According to the Phillips Petroleum Company Museum in Bartlesville, the “Phillips 66” name for the gasoline came about by a combination of events. The specific gravity of the gasoline was close to 66; the car testing the fuel did 66 miles per hour; and, the test took place on US Route 66.
The advent of the Interstate highways routed traffic away from the once-thriving, often family owned gas stations, now located on secondary roads, many falling into disrepair.
In 1969, there were 236,000 gas stations. By 2016, there were 111,000 retail locations in the U.S. that sell fuel to the public.
What is: the Dockery Farms Service Station, between Cleveland and Ruleville, Mississippi
What was: The service station/store, circa 1935, contained the general farm office and Joe Rice Dockery’s private office (Lester, 2005). It retains its original glass front counters, and a scale is visible through one of the front windows.
From Smithsonian Magazine: The plantation was founded on the vision of Will Dockery, a graduate of the University of Mississippi, who took a $1,000 gift from his grandmother and purchased tracts of Delta wilderness in 1885. Over a decade, the transformed the land into a cotton plantation.
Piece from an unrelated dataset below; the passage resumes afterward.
"nearest_image_Å": 13, "means_over_directions_in_r²SCAN": {"optical_permittivity": 2.4, "static_permittivity": 4.5, "mean_longitudinal_optical_phonon_meV": 124}, "masses_of_one_band_and_valley_in_HSE06": {"electron": {"density_of_states": 0.49, "harmonic_mean": 0.49}, "hole": {"density_of_states": 4.2, "harmonic_mean": 3.0}}}, "notes_on_the_results": {"notes_with_values_in_HSE06_unless_they_name_another_method": ["This As_Si–v_O(0) lies 0.14 eV above the lowest that was found at that charge, and so is metastable. The level between the two charges' lowest states is at 4.98 eV from the valence band's edge.", "In HSE06, DD-r²SCAN and HISS the level stops moving along the line before it reaches the valence band. An excited state, which an extended curve may follow, or other motions could still take it there, so this doesn't show that holes are captured slowly.", "In HSE06, DD-r²SCAN, HISS and r²SCAN an atom moves by over 0.6 Å, so one straight vibration describes the change only roughly."]}, "run_times": ["HSE06 relaxation and search for lower electronic states in our DFT code, 4 runs (143 atoms): 19 to 27 s each on one H100.", "HSE06 in our DFT code: both charges' relaxations, the points of both curves, and the searches for lower electronic states (143 atoms): 180 s on one H100.", "HSE06 relaxation of the perfect supercell, and band edges in the primitive cell, in our DFT code (144 atoms): 15 s on one H200.", "HSE06 electron–phonon couplings with the band edges in our DFT code (143 atoms): 101 s on one H100.", "DD-r²SCAN in our DFT code: both charges' relaxations, the points of both curves, and the searches for lower electronic states (143 atoms): 204 s on one H100.", "DD-r²SCAN relaxation of the perfect supercell, and band edges in the primitive cell, in our DFT code (144 atoms): 14 s on one H200.", "HISS in our DFT code: both charges' relaxations, the points of both curves, and the searches for lower electronic states (143 atoms): 236 s on one H100.", "HISS relaxation of the perfect supercell, and band edges in the primitive cell, in our DFT code (144 atoms): 24 s on one H200.", "r²SCAN in our DFT code: both charges' relaxations, the points of both curves, and the searches for lower electronic states (143 atoms): 779 s on 32 vCPUs (Intel Xeon).", "r²SCAN relaxation of the perfect supercell, and band edges in the primitive cell, in our DFT code (144 atoms): 10 s on 32 vCPUs (AMD EPYC)."]}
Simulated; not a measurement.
{"formula": "C7H6ClNO2", "space_group": "P-1", "property": "relaxed structure and formation energy", "method": {"name": "r²SCAN+rVV10", "program": "dft", "known_error": "On molecular and organic crystals with hydrogen in our tests, none with a Hubbard U, it put 14 formation energies 0.1 eV per atom below their measured enthalpies, and made volumes 5% too small, on average. Its competing phases and elements may have used any of our builds. Put on one zero, their energies agreed within 0.13 meV per atom in nine of ten, but about one magnetic run in fifty ended in another state."}, "notes": ["The hull is built from a list of measured and predicted phases of these elements, in the same method. Most of those were relaxed by a learned potential and then loosely by DFT, which in a few left the potential's cell as it was.", "The formation energy leaves out zero-point energy, which matters with so much hydrogen.", "The cohesive energy is relative to free atoms, and not to free molecules.", "An organic compound can lie far above the hull and still keep, since its bonds change only over high barriers.", "The groups are judged by their atoms' distances, and leave out bonds to metals.", "A label such as C1 counts that element's sites, in the structure's order.", "The formation energy is relative to graphite, H₂ molecules, O₂ molecules, N₂ molecules and Cl₂ molecules.", "Our list of phases has no other structure of this formula, so none was compared.", "In a crystal of molecules, the gap in r²SCAN+rVV10 was typically 35 to 45% narrower than by G₀W₀ in our tests."], "structure": {"cell": {"a": 3.692, "b": 5.624, "c": 16.972, "alpha": 94.34, "beta": 96.28, "gamma": 101.7}, "sites": [["C", "2i", 0.0129, 0.5042, 0.2639], ["C", "2i", 0.1672, 0.4585, 0.1391], ["C", "2i", 0.1823, 0.8906, 0.3509], ["C", "2i", 0.1905, 0.7497, 0.2742], ["C", "2i", 0.348, 0.7017, 0.1415], ["C", "2i", 0.361, 0.8497, 0.2112], ["C", "2i", 0.3818, 0.267, 0.4294], ["H", "2i", 0.1275, 0.5785, 0.689], ["H", "2i", 0.0979, 0.2689, 0.4405], ["H", "2i", 0.4762, 0.7709, 0.0911], ["H", "2i", 0.5049, 1.0391, 0.2159], ["H", "2i", 0.5331, 0.4486, 0.421], ["H", "2i", 0.478, 0.8064, 0.5211], ["O", "2i", 0.012, 0.8083, 0.4037], ["O", "2i", 0.3802, 0.1194, 0.3558], ["N", "2i", -0.0016, 0.6407, 0.8026], ["Cl", "2i", 0.1569, 0.2625, 0.0543]], "relaxed_in": "r²SCAN+rVV10", "before_relaxation": {"source": "a measured one from the Crystallography Open Database", "space_group": "P-1", "cell": {"a": 3.872, "b": 5.807, "c": 17.372, "alpha": 95.56, "beta": 94.92, "gamma": 104.66}, "sites": [["C", "2i", 0.0065, 0.4965, 0.2607], ["C", "2i", 0.165, 0.4552, 0.1393], ["C", "2i", 0.1734, 0.8727, 0.349], ["C", "2i", 0.1818, 0.737, 0.2727], ["C", "2i", 0.3439, 0.695, 0.1443], ["C", "2i", 0.3502, 0.837, 0.2123], ["C", "2i", 0.3711, 0.245, 0.4279], ["H", "2i", 0.1125, 0.5704, 0.6993], ["H", "2i", 0.1297, 0.229, 0.4401], ["H", "2i", 0.4565, 0.7579, 0.1029], ["H", "2i", 0.4669, 0.9997, 0.2177], ["H", "2i", 0.4829, 0.4101, 0.4235], ["H", "2i", 0.495, 0.808, 0.5315], ["O", "2i", 0.0125, 0.7884, 0.4], ["O", "2i", 0.3649, 0.1006, 0.355], ["N", "2i", 0.0039, 0.6467, 0.8048], ["Cl", "2i", 0.152, 0.2652, 0.0555]]}}, "values": {"formation_energy_eV_per_atom": -0.263, "energy_above_hull_meV_per_atom": 297, "cohesive_energy_eV_per_atom": 4.96, "band_gap_eV": 3.79, "gap_is_direct": true, "least_direct_gap_eV": 3.79, "density_g_per_cm3": 1.67, "volume_Å3_per_atom": 10.04, "magnetic_order": "none", "covalent_groups_of_non_metals_per_formula_unit": {"C7H6ClNO2": 1}, "dimensions_of_bonding": 0, "is_polar": false, "nearest_neighbours_Å": {"C–H": 1.08, "C–O": 1.22, "C–N": 1.32, "C–C": 1.38, "C–Cl": 1.74}, "neighbours": {"C1": "1 H at 1.08 Å, 1 N at 1.33 Å and 1 C at 1.39 Å (N–C–C 123°)", "C2": "1 N at 1.32 Å, 1 C at 1.39 Å (N–C–C 125°) and 1 Cl at 1.74 Å", "C3": "2 O at 1.22 and 1.34 Å (124° apart) and 1 C at 1.48 Å", "C4": "3 C (1 at 1.39, 1 at 1.40 and 1 at 1.48 Å)", "C5 and C6": "1 H at 1.08 Å and 2 C at 1.38 to 1.40 Å (C–C–C 117 to 119°)", "C7": "3 H at 1.09 Å and 1 O at 1.44 Å", "H1, H2, H3, H4, H5 and H6": "1 C at 1.08 to 1.09 Å", "O1": "1 C at 1.22 Å", "O2": "2 C at 1.34 and 1.44 Å (115° apart)", "N": "2 C at 1.32 and 1.33 Å (117° apart)", "Cl": "1 C at 1.74 Å"}, "lowest_mixture_of_other_formulas": [{"formula": "C", "share_of_atoms": 0.382}, {"formula": "NH4Cl", "space_group": "P-43m", "share_of_atoms": 0.353, "formation_energy_eV_per_atom": -0.706, "structure_is_from": "the Materials Project"}, {"formula": "H2O", "space_group": "R-3", "share_of_atoms": 0.176, "formation_energy_eV_per_atom": -1.067, "structure_is_from": "the Materials Project"}, {"formula": "CO2", "space_group": "Pa-3", "share_of_atoms": 0.088, "formation_energy_eV_per_atom": -1.384, "structure_is_from": "the Materials Project"}], "energy_above_that_mixture_meV_per_atom": 297}, "measured": ["Measured at 293 K: a = 3.872 Å, b = 5.807 Å, c = 17.372 Å, α = 95.56°, β = 94.92° and γ = 104.66° (Xu et al., Acta Crystallographica E, 2012; COD 2233154). The relaxed volume is 8.7% smaller. In the measured cell, the relaxed fractional coordinates put every atom but H within 0.13 Å of its measured place, and every H within 0.29 Å. A measured place of H is often rough, above all where it was found with X-rays, which hardly see H and put it too near the atom that it is bonded to.", "Measured: volume 10.99 Å³/atom (293 K, diffraction)."], "notes_on_the_results": {"notes": ["DFT reaches this structure both by itself and after a learned potential has taken the relaxation's first steps. No distortion of lower symmetry was looked for, except any that an order of spins or orbitals brings, so the crystal may be unstable against one.", "Its volume ends 9% smaller than in the measured structure from which it began. The calculation leaves out thermal and zero-point expansion.", "The strongest bonds, judged by their lengths, form separate C₇H₆O₂NCl groups, and the shortest contact between those is H–H at 2.26 Å. Between atoms other than H it is C–O at 3.19 Å.", "No moments survive from a start with parallel spins.", "The band gap is direct, at the zone-boundary point k = (0, 0.5, 0). The conduction bands are as low at a point near k = (0.03, −0.39, 0.5), to within 0.01 eV. Here k is in the reciprocal axes of the conventional cell."]}, "run_times": {"relaxation_and_ground_state": ["The learned potential PET-MAD, first guess at the structure, which DFT may not use (34 atoms): 22 s on 4 vCPUs (AMD EPYC).", "r²SCAN+rVV10 single point, 2 runs (34 atoms, 24 k-points, spin-polarised): 7 to 8 s each on 16 vCPUs (AMD EPYC).", "r²SCAN+rVV10 relaxation, 5 runs (34 atoms): from 10 s (30 k-points, 2 steps) to 29 s (24 k-points, 17 steps) on 16 vCPUs (AMD EPYC), summing to 83 s.", "r²SCAN+rVV10 single point with band energies, 2 runs (34 atoms, 30 k-points): 8 s (bands at 25 k-points) and 14 s (bands at 103 k-points) on 16 vCPUs (AMD EPYC).", "Together these used 33 vCPU-minutes."]}}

Eventually, the company town had an elementary school, churches, post and telegraph offices, a resident doctor, a ferry, a blacksmith shop, a cotton gin, cemeteries, picnic grounds for the workers, its own currency, and a commissary that sold dry goods, furniture, and groceries. To ship out the cotton, Dockery built a railroad depot and a spur route, named the Pea Vine for its twisted path, was laid from the main station in nearby Boyle (Patton’s “Pea Vine Blues” pays tribute to the line). At one time, roughly 3,000 people lived on the plantation’s 40 square miles.
Dockery Farms is widely regarded as the place where Delta blues music was born. Blues musicians resident at Dockery included Charley Patton, Robert Johnson (sold his soul to the develi) and Howlin’ Wolf and Pop Staples (Dad to the Staples Singers)
What is: the Glenrio ghost town straddles the New Mexico-Texas border. This gas station, motel and cafe had a sign facing each direction…it was either the first in texas, or the last depending on the travels along Route 66. The old Route 66 roadbed runs through the Glenrio Historic District which was listed on the National Register of Historic Places in 2007.
What was: In 1901 the railway came through this area of Texas/New Mexico and the small town of Glenrio was born. The train arrived on the Texas side of the town. The post office was established on the New Mexico side. The Texas side was in a dry county. The gasoline taxes were cheaper on the New Mexico side. By 1905 the area was opened up to small farmers. By 1920, Glenrio had a hotel, a hardware store, and a land office, as well as several grocery stores, service stations, and cafes. By 1940 the population of the town was 30 people.
With the advent of Route 66 Glenrio became a popular stopping place for travelers and a “welcome station” station was built near the state line. One former resident recalls constant traffic during the daytime, with cars lined up five or six in a row waiting to get gas. Last in/first in was owned and built by Homer Ehresman, and his family ran the business between 1953 and 1976. With the advent of Interstate 40, bypassing the town, it became a ghost town.